Furthermore, if the content comprises more than five channels, for example also comprising
a right side-surround channel (dashed-line loudspeaker icon labeled 'Rss' in Figure
1), the signal associated with that channel may be reproduced by loudspeakers labeled
'Rf' and 'Rs' to preserve the spatial intent of that particular channel.
[0016] Amplitude panning as depicted in Figure 1 can be thought of as compromising timbre
and sweet spot size against maintaining spatial artistic intent for sweet-spot listening.
[0017] Note that with a 7-channel loudspeaker setup (e.g. including 'Lss' and 'Rss' loudspeakers),
the content depicted in Figure 1 would have significantly less phantom-imaging applied.
In particular, the 'Rss' channel would be reproduced by a dedicated 'Rss' loudspeaker,
while the object at y=0.4 would be reproduced mostly by the 'Lss' loudspeaker, with
only a small amount of leakage to the 'Lf' loudspeaker.
[0018] There is a desire to mitigate the limitations imposed by prior-art amplitude panning.
SUMMARY OF THE INVENTION
[0019] In accordance with a first aspect of the present invention there is provided a method
according to claim 1.
[0020] In one embodiment each loudspeaker in the loudspeaker system is driven with a drive
signal and a modified drive signal is determined for one or more of the loudspeakers.
In one embodiment the drive signal is a function of position data and the modified
drive signal is generated by modifying the position data. In one embodiment the drive
signal is a function of loudspeaker layout data and the modified drive function is
generated by modifying the loudspeaker layout data. In one embodiment the drive signal
is a function of a panning law and the modified drive function is generated by modifying
the panning law.

WORK TO COMPLETE:
According to the amplitude panning passage, which loudspeaker would mostly reproduce the object at y=0.4 in a 7-channel setup?

INFORMATION PROVIDED:
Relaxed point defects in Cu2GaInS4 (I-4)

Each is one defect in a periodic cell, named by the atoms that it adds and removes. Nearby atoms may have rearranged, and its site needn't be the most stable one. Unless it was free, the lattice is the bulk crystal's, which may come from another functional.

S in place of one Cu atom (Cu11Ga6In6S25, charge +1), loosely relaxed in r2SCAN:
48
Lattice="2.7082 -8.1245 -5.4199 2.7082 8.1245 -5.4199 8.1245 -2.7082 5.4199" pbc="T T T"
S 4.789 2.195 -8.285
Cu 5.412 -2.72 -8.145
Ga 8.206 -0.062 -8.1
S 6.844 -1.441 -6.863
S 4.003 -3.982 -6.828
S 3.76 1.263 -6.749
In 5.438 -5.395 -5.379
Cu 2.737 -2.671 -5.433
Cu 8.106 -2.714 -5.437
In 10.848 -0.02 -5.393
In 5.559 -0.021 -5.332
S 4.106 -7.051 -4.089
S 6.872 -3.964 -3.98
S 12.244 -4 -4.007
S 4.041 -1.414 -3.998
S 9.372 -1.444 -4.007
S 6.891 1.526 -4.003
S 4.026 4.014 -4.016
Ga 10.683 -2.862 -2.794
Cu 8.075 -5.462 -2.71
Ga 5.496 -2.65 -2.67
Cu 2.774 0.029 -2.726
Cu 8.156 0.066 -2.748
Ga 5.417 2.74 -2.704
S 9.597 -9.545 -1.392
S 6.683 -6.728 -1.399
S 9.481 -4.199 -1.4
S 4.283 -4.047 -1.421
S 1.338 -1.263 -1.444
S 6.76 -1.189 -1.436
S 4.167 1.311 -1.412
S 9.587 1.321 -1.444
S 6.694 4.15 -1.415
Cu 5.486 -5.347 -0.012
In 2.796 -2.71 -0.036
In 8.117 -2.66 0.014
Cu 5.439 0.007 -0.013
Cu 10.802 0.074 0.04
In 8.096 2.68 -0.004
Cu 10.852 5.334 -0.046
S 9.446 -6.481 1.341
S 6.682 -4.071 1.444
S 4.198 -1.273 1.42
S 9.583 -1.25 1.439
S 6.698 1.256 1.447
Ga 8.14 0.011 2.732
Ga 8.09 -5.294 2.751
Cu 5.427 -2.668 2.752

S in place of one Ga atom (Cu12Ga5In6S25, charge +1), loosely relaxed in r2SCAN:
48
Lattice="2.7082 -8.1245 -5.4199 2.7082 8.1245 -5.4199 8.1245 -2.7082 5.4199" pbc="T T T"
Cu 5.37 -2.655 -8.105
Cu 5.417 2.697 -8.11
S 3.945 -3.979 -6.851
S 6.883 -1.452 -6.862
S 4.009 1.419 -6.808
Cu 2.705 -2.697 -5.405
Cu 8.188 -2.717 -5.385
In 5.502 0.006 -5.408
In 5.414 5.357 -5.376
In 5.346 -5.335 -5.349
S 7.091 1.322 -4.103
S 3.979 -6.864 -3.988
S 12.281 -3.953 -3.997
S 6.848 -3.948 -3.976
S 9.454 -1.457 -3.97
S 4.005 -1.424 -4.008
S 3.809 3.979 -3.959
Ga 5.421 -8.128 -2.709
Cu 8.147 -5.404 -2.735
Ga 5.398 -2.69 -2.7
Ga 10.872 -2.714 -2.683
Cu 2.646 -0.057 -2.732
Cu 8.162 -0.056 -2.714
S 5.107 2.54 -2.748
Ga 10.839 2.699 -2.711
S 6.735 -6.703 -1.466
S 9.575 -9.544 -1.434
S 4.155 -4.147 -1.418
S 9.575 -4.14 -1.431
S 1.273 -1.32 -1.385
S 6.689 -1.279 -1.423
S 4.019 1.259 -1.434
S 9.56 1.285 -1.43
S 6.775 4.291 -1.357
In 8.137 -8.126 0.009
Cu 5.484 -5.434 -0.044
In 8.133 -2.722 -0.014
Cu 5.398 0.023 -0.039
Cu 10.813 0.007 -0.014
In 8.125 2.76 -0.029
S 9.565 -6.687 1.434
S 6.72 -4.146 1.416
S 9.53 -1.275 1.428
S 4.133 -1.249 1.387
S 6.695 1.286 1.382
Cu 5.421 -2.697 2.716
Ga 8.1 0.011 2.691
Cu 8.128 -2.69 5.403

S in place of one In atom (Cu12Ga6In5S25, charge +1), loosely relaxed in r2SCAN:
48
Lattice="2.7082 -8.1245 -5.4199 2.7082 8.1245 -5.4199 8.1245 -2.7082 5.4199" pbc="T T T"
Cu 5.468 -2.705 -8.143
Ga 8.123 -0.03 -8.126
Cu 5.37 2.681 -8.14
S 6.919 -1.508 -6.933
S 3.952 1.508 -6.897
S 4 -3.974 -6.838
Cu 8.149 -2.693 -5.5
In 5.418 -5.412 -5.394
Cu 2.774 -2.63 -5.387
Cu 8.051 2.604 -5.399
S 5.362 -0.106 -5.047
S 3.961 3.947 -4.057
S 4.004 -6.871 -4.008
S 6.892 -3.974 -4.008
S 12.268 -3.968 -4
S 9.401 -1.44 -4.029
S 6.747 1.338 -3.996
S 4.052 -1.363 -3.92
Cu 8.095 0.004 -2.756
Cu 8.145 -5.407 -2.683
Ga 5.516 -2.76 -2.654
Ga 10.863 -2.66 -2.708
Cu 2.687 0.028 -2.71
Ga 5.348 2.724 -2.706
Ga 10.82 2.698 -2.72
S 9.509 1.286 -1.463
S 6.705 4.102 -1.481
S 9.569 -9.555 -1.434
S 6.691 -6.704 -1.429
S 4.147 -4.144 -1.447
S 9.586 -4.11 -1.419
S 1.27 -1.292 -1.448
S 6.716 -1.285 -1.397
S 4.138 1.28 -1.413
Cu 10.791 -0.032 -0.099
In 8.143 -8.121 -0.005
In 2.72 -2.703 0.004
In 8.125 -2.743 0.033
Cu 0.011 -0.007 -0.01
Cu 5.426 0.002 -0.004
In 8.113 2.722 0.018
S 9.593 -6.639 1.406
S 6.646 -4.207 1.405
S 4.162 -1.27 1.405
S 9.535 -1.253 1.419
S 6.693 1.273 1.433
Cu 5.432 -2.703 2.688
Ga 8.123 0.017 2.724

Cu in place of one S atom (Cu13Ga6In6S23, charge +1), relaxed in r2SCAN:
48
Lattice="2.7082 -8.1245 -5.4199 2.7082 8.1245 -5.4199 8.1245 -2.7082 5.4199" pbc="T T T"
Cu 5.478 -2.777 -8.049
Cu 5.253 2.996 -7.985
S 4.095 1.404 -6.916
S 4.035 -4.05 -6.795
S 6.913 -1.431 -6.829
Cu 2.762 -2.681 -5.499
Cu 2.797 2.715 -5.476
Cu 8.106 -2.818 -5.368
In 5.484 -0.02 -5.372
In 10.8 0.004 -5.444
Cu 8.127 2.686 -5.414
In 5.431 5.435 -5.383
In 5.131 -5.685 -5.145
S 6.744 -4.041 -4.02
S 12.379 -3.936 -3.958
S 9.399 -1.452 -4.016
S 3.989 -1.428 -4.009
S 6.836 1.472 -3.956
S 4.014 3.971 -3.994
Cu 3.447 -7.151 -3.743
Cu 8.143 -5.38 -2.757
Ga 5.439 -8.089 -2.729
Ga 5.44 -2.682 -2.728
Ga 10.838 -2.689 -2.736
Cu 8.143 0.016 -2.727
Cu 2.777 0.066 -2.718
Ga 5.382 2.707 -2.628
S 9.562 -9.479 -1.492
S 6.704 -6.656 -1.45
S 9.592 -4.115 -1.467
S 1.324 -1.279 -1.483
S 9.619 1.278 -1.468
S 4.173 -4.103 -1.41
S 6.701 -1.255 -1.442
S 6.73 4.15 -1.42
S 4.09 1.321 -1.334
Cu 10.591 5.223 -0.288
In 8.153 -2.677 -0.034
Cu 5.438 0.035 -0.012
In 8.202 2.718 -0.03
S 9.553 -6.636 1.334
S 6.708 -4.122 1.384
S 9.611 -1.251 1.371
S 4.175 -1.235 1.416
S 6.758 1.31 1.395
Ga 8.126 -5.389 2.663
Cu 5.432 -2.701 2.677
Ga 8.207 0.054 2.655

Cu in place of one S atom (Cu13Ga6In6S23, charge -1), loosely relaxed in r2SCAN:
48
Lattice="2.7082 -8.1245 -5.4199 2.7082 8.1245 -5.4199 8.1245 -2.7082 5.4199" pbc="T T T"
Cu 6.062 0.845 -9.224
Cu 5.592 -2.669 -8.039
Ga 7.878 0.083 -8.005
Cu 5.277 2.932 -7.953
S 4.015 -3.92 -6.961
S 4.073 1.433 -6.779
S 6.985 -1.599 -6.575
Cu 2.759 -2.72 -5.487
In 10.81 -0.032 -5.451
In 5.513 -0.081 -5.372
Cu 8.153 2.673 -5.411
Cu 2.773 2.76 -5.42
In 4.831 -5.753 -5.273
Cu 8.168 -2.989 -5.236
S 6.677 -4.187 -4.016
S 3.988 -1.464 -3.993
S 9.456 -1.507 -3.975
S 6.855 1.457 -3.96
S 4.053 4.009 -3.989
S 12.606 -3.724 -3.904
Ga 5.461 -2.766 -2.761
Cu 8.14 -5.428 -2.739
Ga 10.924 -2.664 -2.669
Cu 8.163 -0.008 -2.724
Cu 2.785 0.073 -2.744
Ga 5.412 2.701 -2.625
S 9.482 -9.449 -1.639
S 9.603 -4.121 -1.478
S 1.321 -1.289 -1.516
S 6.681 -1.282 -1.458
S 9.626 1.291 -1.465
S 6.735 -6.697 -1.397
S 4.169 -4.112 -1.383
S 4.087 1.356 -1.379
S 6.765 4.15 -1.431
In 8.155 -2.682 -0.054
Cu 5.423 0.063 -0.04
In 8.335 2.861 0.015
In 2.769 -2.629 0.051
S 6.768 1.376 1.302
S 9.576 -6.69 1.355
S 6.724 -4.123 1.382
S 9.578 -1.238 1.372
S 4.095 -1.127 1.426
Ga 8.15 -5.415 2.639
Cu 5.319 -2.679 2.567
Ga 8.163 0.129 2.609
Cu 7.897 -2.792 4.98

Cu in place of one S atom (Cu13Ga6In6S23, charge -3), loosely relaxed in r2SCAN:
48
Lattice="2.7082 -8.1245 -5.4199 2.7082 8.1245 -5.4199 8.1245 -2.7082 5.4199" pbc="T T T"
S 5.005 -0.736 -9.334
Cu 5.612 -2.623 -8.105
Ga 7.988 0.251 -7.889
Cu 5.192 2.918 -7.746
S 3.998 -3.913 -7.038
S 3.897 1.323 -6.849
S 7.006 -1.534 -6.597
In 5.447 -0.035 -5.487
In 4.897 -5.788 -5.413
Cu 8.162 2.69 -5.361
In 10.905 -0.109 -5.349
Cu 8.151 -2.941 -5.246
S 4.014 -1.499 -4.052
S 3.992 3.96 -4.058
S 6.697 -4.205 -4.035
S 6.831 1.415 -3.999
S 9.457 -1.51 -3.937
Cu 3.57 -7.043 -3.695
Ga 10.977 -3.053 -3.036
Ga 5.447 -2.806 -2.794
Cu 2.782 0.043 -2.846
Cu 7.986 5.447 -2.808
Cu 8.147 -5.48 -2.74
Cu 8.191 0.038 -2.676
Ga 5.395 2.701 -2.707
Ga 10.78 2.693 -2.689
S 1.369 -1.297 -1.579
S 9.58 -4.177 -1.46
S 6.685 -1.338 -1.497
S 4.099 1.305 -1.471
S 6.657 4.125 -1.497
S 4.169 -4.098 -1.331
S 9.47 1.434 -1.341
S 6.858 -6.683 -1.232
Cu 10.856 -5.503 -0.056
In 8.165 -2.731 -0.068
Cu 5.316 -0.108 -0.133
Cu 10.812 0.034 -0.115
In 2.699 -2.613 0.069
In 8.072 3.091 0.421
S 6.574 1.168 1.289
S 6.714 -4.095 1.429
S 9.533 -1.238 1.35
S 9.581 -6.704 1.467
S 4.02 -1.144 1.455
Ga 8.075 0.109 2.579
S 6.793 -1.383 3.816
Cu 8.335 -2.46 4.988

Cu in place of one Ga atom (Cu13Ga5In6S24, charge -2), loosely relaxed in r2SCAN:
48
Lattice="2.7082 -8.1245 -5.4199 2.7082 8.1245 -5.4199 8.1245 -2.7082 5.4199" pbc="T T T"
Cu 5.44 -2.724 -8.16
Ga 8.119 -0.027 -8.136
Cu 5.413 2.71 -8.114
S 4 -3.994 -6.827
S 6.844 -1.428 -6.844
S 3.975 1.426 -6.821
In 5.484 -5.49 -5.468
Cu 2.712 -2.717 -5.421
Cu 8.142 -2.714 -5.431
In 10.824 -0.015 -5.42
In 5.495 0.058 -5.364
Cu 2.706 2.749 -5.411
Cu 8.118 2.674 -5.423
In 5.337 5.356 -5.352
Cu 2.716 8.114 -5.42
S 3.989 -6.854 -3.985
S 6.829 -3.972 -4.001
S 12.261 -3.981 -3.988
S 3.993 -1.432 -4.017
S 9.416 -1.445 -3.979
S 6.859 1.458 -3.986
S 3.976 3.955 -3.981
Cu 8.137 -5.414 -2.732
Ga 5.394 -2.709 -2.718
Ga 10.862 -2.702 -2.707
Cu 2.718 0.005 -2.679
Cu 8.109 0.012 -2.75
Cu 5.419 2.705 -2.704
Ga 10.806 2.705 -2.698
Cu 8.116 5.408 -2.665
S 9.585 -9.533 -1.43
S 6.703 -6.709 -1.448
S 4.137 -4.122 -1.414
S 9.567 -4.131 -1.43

SOLUTION TO THIS TASK:
The 'Lss' loudspeaker